In December 2023, USCIS announced a final rule that went into effect on February 26, 2024, increasing the filing fee for Form I-907, Request for Premium Processing, to adjust for inflation. 

The USCIS Stabilization Act established the Department of Homeland Security’s (DHS) authority to adjust the premium fees on a biennial basis. After leaving these fees unchanged for the three years following passage of the Act, DHS is now increasing the premium processing fees USCIS charges for all eligible forms and categories to reflect the amount of inflation from June 2021 through June 2023 according to the Consumer Price Index for All Urban Consumers. The adjustment increases premium processing fees for certain processes from $1,500 to $1,685, $1,750 to $1,965, and $2,500 to $2,805.  USCIS has issued an alert regarding the specific categories subject to these increases here.

The fee change went into effect on February 26, 2024. If USCIS receives a Form I-907 postmarked on or after February 26, 2024 with the incorrect filing fee, it will reject the Form I-907 and return the filing fee. For filings sent by commercial courier (such as UPS, FedEx, and DHL), the postmark date is the date reflected on the courier receipt.

In addition to the February 26th increase to Premium Processing fees, a wider fee increase will go into effect on April 1, 2024. The aim of this fee increase is to adjust for inflation and lower the agency’s required annual cost recovery by $727 million, in part by considering the budget effects of improved efficiency measures. 

I-129 and I-140 petitions will require a new Asylum Program Fee to help fund the asylum adjudication process. The American Immigration Lawyers Association (AILA) issued a Practice Pointer (AILA Doc. No. 2402147) regarding these fee increases on February 14, 2024.  The Practice Pointer notes the tiered fee structure for I-140 and I-129 petitions as follows:

  • Small businesses with 25 or less full-time equivalent (FTE) employees will continue to pay the current $460 filing fee and half of the Asylum Program fee.

  • Nonprofit organizations will continue to pay the current $460 filing fee and are not subject to the Asylum Program Fee.

  • Under the Final Rule, forms filed online may be eligible for a discount of $50. This should include the Form I-129 for FY2025 H-1B petitions, as USCIS recently announced that the Form I-129 for H-1B petitions will be available for online filing this cap season.

AILA’s practice pointer further notes the change in fee structure for I-485 applications as follows:

“Previously, the fee for the Form I-1485 included the cost of ancillary benefit applications for employment authorization (Form I-765) and advance parole (Form I-131), but these fees are now being charged separately because USCIS stated that not all applicants need or want these ancillary benefits. The Final Rule also reduces the that the cost of a Form I-765 filed concurrently with or based on a pending adjustment of status by 50 percent. Finally, the Final Rule provides a reduced fee for certain forms that are filed online, including the Form I-765. However, the online filing reduced fee is not applicable to the reduced fee form I-765.

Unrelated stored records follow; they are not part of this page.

Simulation summary

La4P3F [Cmmm, #65], S_P center (site 2 of 2), 1 in 12 / DFT (r2SCAN) (remark: doubtful: the cell may not be fully relaxed) / energy of substitution -1.24 eV
Zn6S2Se3Te [Cm, #8], Sb_Se center (site 2 of 3), 1 in 9 / r2SCAN+D3(BJ) / energy of substitution 2.76 eV
HfSTe [P-3m1, #164], Sb_Te center, 1 in 8 / PET-OMAD-S (machine-learned potential) (remark: doubtful: it includes the strain energy of another functional's geometry) / energy of substitution 1.32 eV
AlCuCa [P31m, #157], Ga_Al center, 1 in 9 / hybrid DFT (HSE06) (remark: doubtful: it includes the strain energy of another functional's geometry) / energy of substitution -0.18 eV
Pt3V [Pm-3m, #221], Ta_Pt center, 1 in 24 / MACE-MPA-0 (machine-learned potential) / energy of substitution -0.56 eV
Ga2Ag2STe3 [C2, #5], As_Te center (site 1 of 2), 1 in 12 / DFT (PBEsol) / energy of substitution 0.91 eV
Pd3RhHf4 [Pm, #6], Zn_Pd center (site 2 of 3), 1 in 12 / optB88-vdW (remark: doubtful: it includes the strain energy of another functional's geometry) / energy of substitution 1.29 eV
Ta2Zr3HfN6 [Cm, #8], Cl_N center (next to 2 Hf, 2 Ta and 2 Zr), 1 in 18 / hybrid DFT (HSE06) (remark: doubtful: it includes the strain energy of another functional's geometry) / energy of substitution 5.11 eV
SnGe5SeTe5 [Pm, #6], Cu_Sn center, 1 in 4 / DFT (PBEsol) / energy of substitution 0.82 eV
HfBe2 [P6/mmm, #191], Ti_Hf center, 1 in 12 / MS-PBEl (remark: doubtful: it includes the strain energy of another functional's geometry) / energy of substitution 0.16 eV
fergusonite NbLuO4 [C2/c, #15], Au_Nb center, 1 in 4 / rev-vdW-DF2 (remark: doubtful: it includes the strain energy of another functional's geometry) / energy of substitution 11.63 eV
L12 Cu3Au [Pm-3m, #221], W_Cu center, 1 in 24 / hybrid DFT (HSE06) / energy of substitution 3.00 eV
Cu3TiHf [P4/nmm, #129], Sc_Hf center, 1 in 8 / DFT (PBEsol) / energy of substitution -0.33 eV
chalcopyrite CuBS2, Se_B center, 1 in 10 / hybrid DFT (HSE06) (remark: doubtful: it includes the strain energy of another functional's geometry) / energy of substitution 4.26 eV
Re2Mo2S5Te3 [Pm, #6], O_S center (site 4 of 5), 1 in 10 / DFT (r2SCAN) (remark: doubtful: it includes the strain energy of another functional's geometry) / energy of substitution -0.78 eV
V5As3 [C2/c, #15], Ge_As center (next to 2 As and 8 V), 1 in 12 / DFT (LDA) (remark: doubtful: it includes the strain energy of another functional's geometry) / energy of substitution -0.18 eV
AlGa3SeTe5 [Cm, #8], Bi_Te center (site 2 of 5), 1 in 15 / SCAN+rVV10 (remark: doubtful: it includes the strain energy of another functional's geometry) / energy of substitution 1.15 eV
Ag2Au2Sr [I4/mmm, #139], Li_Ag center, 1 in 10 / MACE-MPA-0 (machine-learned potential) / energy of substitution -0.66 eV
ZnRh3La2Si4 [P-4m2, #115], Co_Rh center (5-fold site), 1 in 12 / MACE-MPA-0 (machine-learned potential) / energy of substitution 0.71 eV
CsC [Pnma], B substituting for C (6-fold site), 1 in 16 / hybrid DFT (HSE06) / energy of substitution 2.30 eV
TiSi2 [P3212, #153], Mn_Ti center, 1 in 9 / DFT (PBEsol) / energy of substitution 0.71 eV
B2 AlNi, Hf_Ni center, 1 in 16 / DFT (r2SCAN) / energy of substitution 3.07 eV
In5Ga3As8 [R3], Al substituting for Ga, 1 in 6 / DFT (PBEsol) / energy of substitution -0.26 eV
Cu2GeTe3 [Cm, #8], Pb_Ge center, 1 in 5 / optPBE-vdW (remark: doubtful: it includes the strain energy of another functional's geometry) / energy of substitution 0.06 eV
First-principles data

V3Li2O5 in P41 was studied in r2SCAN+U, where its computed smallest valence-to-conduction band separation at the same k-point equals 0.54 eV.

Sr15Ti6Tc4O35 in Immm was studied in HSE06, where its computed smallest valence-to-conduction band separation at the same k-point equals 2.39 eV.

Within r2SCAN+rVV10, ScFeSe3 in P-1 is found to have a computed smallest valence-to-conduction band separation at the same k-point of 0.57 eV.

Within HSE06, K12Ga5Ge7H41 in Pm is found to have a computed smallest valence-to-conduction band separation at the same k-point of 3.65 eV.

Within HSE06, MnGeO4 in Pmmm is found to have a computed smallest valence-to-conduction band separation at the same k-point of 2.30 eV.

Within r2SCAN+rVV10, La2SiN2S2 in P21/c is found to have a computed smallest valence-to-conduction band separation at the same k-point of 1.51 eV.

MgLa2SiO6 in R-3 was studied in HSE06, where its computed smallest valence-to-conduction band separation at the same k-point equals 5.62 eV.

Within HSE06, YS2 in P21/c is found to have a computed smallest valence-to-conduction band separation at the same k-point of 3.42 eV.

Within r2SCANh, ScCa4O4N in I4/mmm is found to have a computed smallest valence-to-conduction band separation at the same k-point of 2.05 eV, a theoretical density of 3.57 g/cm³ and an energy relative to competing phases of 72 meV atom⁻¹.

Within HSEsol, TiPd2O4 in P2/m is found to have a computed smallest valence-to-conduction band separation at the same k-point of 1.10 eV, a computed Eg^SOC of 1.10 eV, a theoretical density of 6.92 g/cm³ and an energy relative to competing phases of 54 meV atom⁻¹.

MnWO7Se in P21/c was studied in HSE06+D3, where its computed smallest valence-to-conduction band separation at the same k-point equals 2.16 eV and its theoretical density equals 5.61 g/cm³.

Na4CdO3 in P21/c was studied in HSE06, where its computed smallest valence-to-conduction band separation at the same k-point equals 2.61 eV and its computed Eg^SOC equals 2.60 eV.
Calculations on an In atom (neighbours O at 2.07, 2.11, 2.14, 2.17 and 2.20 Å; nearest metal Zn at 3.06 Å; 2.31 Å from the defect) at an O vacancy (charge +2; the missing O was bonded to 2 In, 1 Ga and 1 Zn; nearest metals In at 2.3 Å, Zn at 2.4 Å, In at 2.5 Å, Ga at 2.8 Å and Zn at 3.3 Å) in amorphous InGaZnO4 (a-InGaZnO4) with r²SCAN (remark: not checked against measurements; a learned potential made the glass; without the cell's charged background, about 0.2 eV higher per unit of positive charge; with the core hole its sign may differ) yield an initial-state In 1s binding-energy shift (relative to its element's mean in the defect-free film) of 0.52 eV and an initial-state In 1s binding-energy shift (relative to the same atom without the defect) of 0.51 eV.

…if an applicant who is over 14 years of age files an adjustment of status application on or after April 1, 2024 and also applies for work authorization and advanced parole the new total cost will be $2,330 an increase from $1,225.”

In addition to fee increases, this rule also includes expanded fee exemptions for Special Immigrant Juveniles and victims of human trafficking, crime, and domestic violence; U.S. military service members and designated Afghan allies; and families pursuing international adoption.  It provides discounts for nonprofit organizations and small business employers. For applicants for Adjustment of Status, it allows for half-price Employment Authorization Document applications and a reduced fee for adjustment of status applicants under the age of 14 in certain situations.  The final rule also expands eligibility for a 50% fee reduction for naturalization applications, available to individuals who can demonstrate household income between 150% and 400% of the Federal Poverty Guidelines.  In an effort to expand online filing capabilities, the rule also includes a standard $50 discount for online filers.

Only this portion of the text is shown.